A capture has three independently-attemptable dimensions. khiipd refetch lets you re-run any one of them:

Terminal window
khiipd refetch 01JX9... # re-extract: runs the extractor again and creates
# a new capture that supersedes the old one
khiipd refetch 01JX9... --media # re-walk the media-fetcher registry in place
khiipd refetch 01JX9... --wayback # re-submit to the Wayback Machine in place

Three dimensions

CommandDimensionEffect
khiipd refetch <id>extraction (default)Re-runs the extractor against the original URL and writes a new capture; the old one is marked superseded (below).
khiipd refetch <id> --mediamediaRe-walks the media-fetcher registry on the existing capture in place — same id, same vault file. For retrying a media download that previously failed.
khiipd refetch <id> --waybackwaybackRe-submits the canonical URL to the Wayback Machine in place, updating the capture’s archive_urls.
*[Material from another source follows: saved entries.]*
cubic AuGaSn in #216 by ML-r2SCAN, quasi-harmonic to first order -> r2SCAN-calculated average linear thermal expansivity at T = 300 K 18.0 10⁻⁶/K
tetragonal LuGaAgSbTe<sub>2</sub> in #81, neutral V<sub>Te</sub> defect, at the Te-rich extreme by ML-r2SCAN+rVV10 -> formation energy E<sub>f</sub> 2.63 eV
trigonal MgPbSe<sub>2</sub> in #164 by ML-r²SCAN -> conduction-band effective mass 0.261 m₀
interface of Ba<sub>x</sub>Sr<sub>1−x</sub>TiO<sub>3</sub> (x = 0.5) with NaSbO<sub>3</sub> on a (001) PbSn<sub>0.75</sub>Ti<sub>0.25</sub>O<sub>3</sub> substrate by an ML model of a dielectric-dependent hybrid+SOC (remark: this method failed a lab check) -> valence-band offset (first layer minus the second layer) 0.85 eV
cubic ScAl<sub>3</sub> (100)/cubic Rb<sub>2</sub>PbCl<sub>6</sub> (111) interface by ML-r2SCAN+rVV10 with HSE06 band edges (remark: this method failed a lab check) -> electron barrier height -0.48 eV
orthorhombic AlCr<sub>10</sub>Ni<sub>2</sub>AgAu<sub>6</sub> in #38 by ML-HSE06 -> estimated energy gap 0.00 eV
orthorhombic barium germanate (BaGeO<sub>3</sub>) in #62, (112)-oriented surface, from the bulk band edges by ML-r²SCAN -> ionization energy 6.50 eV
rhombohedral CsLaZn<sub>2</sub>Cl<sub>8</sub> in #148 by ML-r2SCAN+rVV10 -> estimated energy gap 4.36 eV
crystalline Ti3ZrN4 on amorphous HfSiO4 by ML-r²SCAN (remark: a learned potential made the glass) -> unrelaxed work of separation 1.14 J m⁻²
MoN/N-terminated diamond (001) Schottky junction by ML-r²SCAN -> interfacial energy σ -0.35 J m⁻²
PtAu2O5 in P-1, O vacancy by ML-r2SCAN with HSE06 band edges (remark: further charges may be stable) -> (0/−) acceptor level above the valence band 1.27 eV
Y3InO6 in R-3, Zr on Y's site, in the growth that favours it most by ML-r2SCAN with HSE06 band edges (remark: further charges may be stable) -> midgap formation energy -0.13 eV
Zr2Al2Ga4Pb4O21 in R3m by ML-r²SCAN -> B<sub>0</sub> 178 GPa
monoclinic lanthanum gallate (LaGaO<sub>3</sub>) in #11 by ML-r²SCAN (remark: without LO-TO splitting) -> top zone-centre optical mode 733 cm-1
cubic MgNiSn in #216 by ML-PBEsol+SOC -> room-temperature resistivity 7.6 μΩ cm
interface of In<sub>x</sub>Ga<sub>1−x</sub>P (x = 0.1875) with InP on a (110) GaAs substrate by ML-HSE06+SOC (remark: this method failed a lab check) -> conduction-band offset (second layer minus the first layer) -0.32 eV
Li2BaSi in Pmmn by ML-r²SCAN -> formation energy per atom -0.34 eV per atom
tetragonal CuGa<sub>3</sub>As<sub>2</sub>Te<sub>2</sub> in #115, V<sub>Ga</sub> defect by ML-DD-RSH-CAM (remark: further charges may be stable) -> (0/−) acceptor level above the valence band 0.05 eV
tetragonal MoNi<sub>15</sub>Zn<sub>4</sub> in #123 by ML-r²SCAN -> estimated energy gap 0.00 eV
Si–La–Ca–Zn–O–N glass (19.3 at.% Si, 11.2 at.% La, 6 at.% Ca, 3.6 at.% Zn, 49.7 at.% O and 10.2 at.% N) by ML-r2SCAN+rVV10 (remark: a learned potential made the glass) -> formation energy per atom (E<sub>form</sub>) -2.88 eV per atom
tetragonal Ba<sub>8</sub>Pd<sub>5</sub>Ag in #82 by ML-r²SCAN -> Drude plasma frequency 1.91 eV
monoclinic SrHg<sub>2</sub>Sc<sub>2</sub> in #12 by ML-r²SCAN -> G 21.7 GPa
Mn14Zn4Co10Sn7 in Amm2 by ML-r²SCAN -> Drude plasma frequency 2.46 eV
Be3PdTe4 in P42/mmc, (210) surface by ML-r2SCAN+rVV10 -> ionization energy 5.40 eV
monoclinic NaGeTe<sub>2</sub> in #13 by ML-HSE06 -> estimated energy gap 1.22 eV
Mg<sub>2</sub>Au/Si (001) Schottky junction, with Ca segregated at the interface by ML-r2SCAN with HSE06 band edges (remark: this method failed a lab check) -> electron barrier height 0.38 eV
Cu (110) contact to 1L WSSe (Se side down) by ML-r2SCAN+rVV10 -> unrelaxed work of separation W<sub>sep</sub> 0.87 J m⁻²
tetragonal Hf<sub>2</sub>Si (101)/orthorhombic Ni<sub>2</sub>Ge (101) interface, coincidence cell 3 by ML-r2SCAN+rVV10 (remark: this method failed a lab check) -> interfacial work of separation 4.00 J m⁻²
cubic RhAsS in #198 by ML-r²SCAN -> conduction-band effective mass 1.62 m₀
InGeTeSe glass (atomic ratio In:Ge:Te:Se = 8:46:20:26) by ML-r2SCAN with HSE06's shift (remark: a learned potential made the glass; this method failed a lab check) -> estimated band gap energy by the Tauc method 0.45 eV
orthorhombic AcSiNO<sub>5</sub> in #44 by ML-r²SCAN -> B<sub>0</sub> 88 GPa
interface of InAs with In<sub>x</sub>Al<sub>1−x</sub>As (x = 0.625) on a (001) InP substrate by ML-HSE06+SOC (remark: this method failed a lab check) -> conduction-band offset (second layer minus the first layer) 0.53 eV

--media and --wayback are mutually exclusive. All three map to POST /api/v1/captures/{id}/refetch?dimension={extraction|media|wayback}, and the dimensions are independently re-attemptable per ADR-0010 — a failed media fetch doesn’t force you to re-run the whole extraction.

The supersession chain

Re-extraction is append-only. Rather than overwriting the old capture, Khiip:

  1. Runs a fresh capture (bypassing dedup) through the full pipeline — extraction, media-fetch, Wayback, Source-tier, vault write, SQLite, embeddings.
  2. Sets a superseded_by pointer on the old capture’s row, pointing at the new id.

The old capture and its vault file stay on disk, so the bitemporal history is preserved — you can still answer “what did this say when I first captured it.” A later dedup (or a re-capture of the same URL) resolves to the most-recent un-superseded capture — the one whose superseded_by is empty. The CLI prints both ids on success:

✓ re-extracted; new capture id: 01JXA…
old (superseded): 01JX9…

The in-place dimensions (--media / --wayback) don’t create a new capture or touch the supersession chain — they re-render the existing capture’s body and update its payload.

Validate

Terminal window
khiipd validate

validate is a read-only consistency check between your Markdown vault (canonical) and the SQLite index (a derived cache) per ADR-0009 §C3. It never mutates either side. It checks four invariants:

  1. Vault ↔ SQLite reconciliation. Every index row has a matching vault file and vice versa — matched by the id: frontmatter key, not the filename. Catches a manual delete, a half-finished restore, or a vault file with no id:.
  2. Payload round-trip. Every vault file’s structured_payload deserializes back through the typed discriminated union — guards against schema drift between extractor versions.
  3. Status consistency. A success capture has no error recorded; a failed-permanent capture does (the failure reason is the only signal on a tombstone). Per ADR-0010.
  4. Media sandbox. Every media.local_path resolves to a real file inside the vault — no out-of-vault paths, no dangling references.

It exits 0 when everything passes and 1 when there are violations, printing a per-invariant summary:

checked 142 captures + 142 vault files
✓ all invariants pass

Add --json for a machine-readable report (handy in a backup-restore or CI script), or --vault-path / --db-path to point at a non-default location.

Run it after an upgrade, after restoring a backup, or any time the vault and index might have drifted.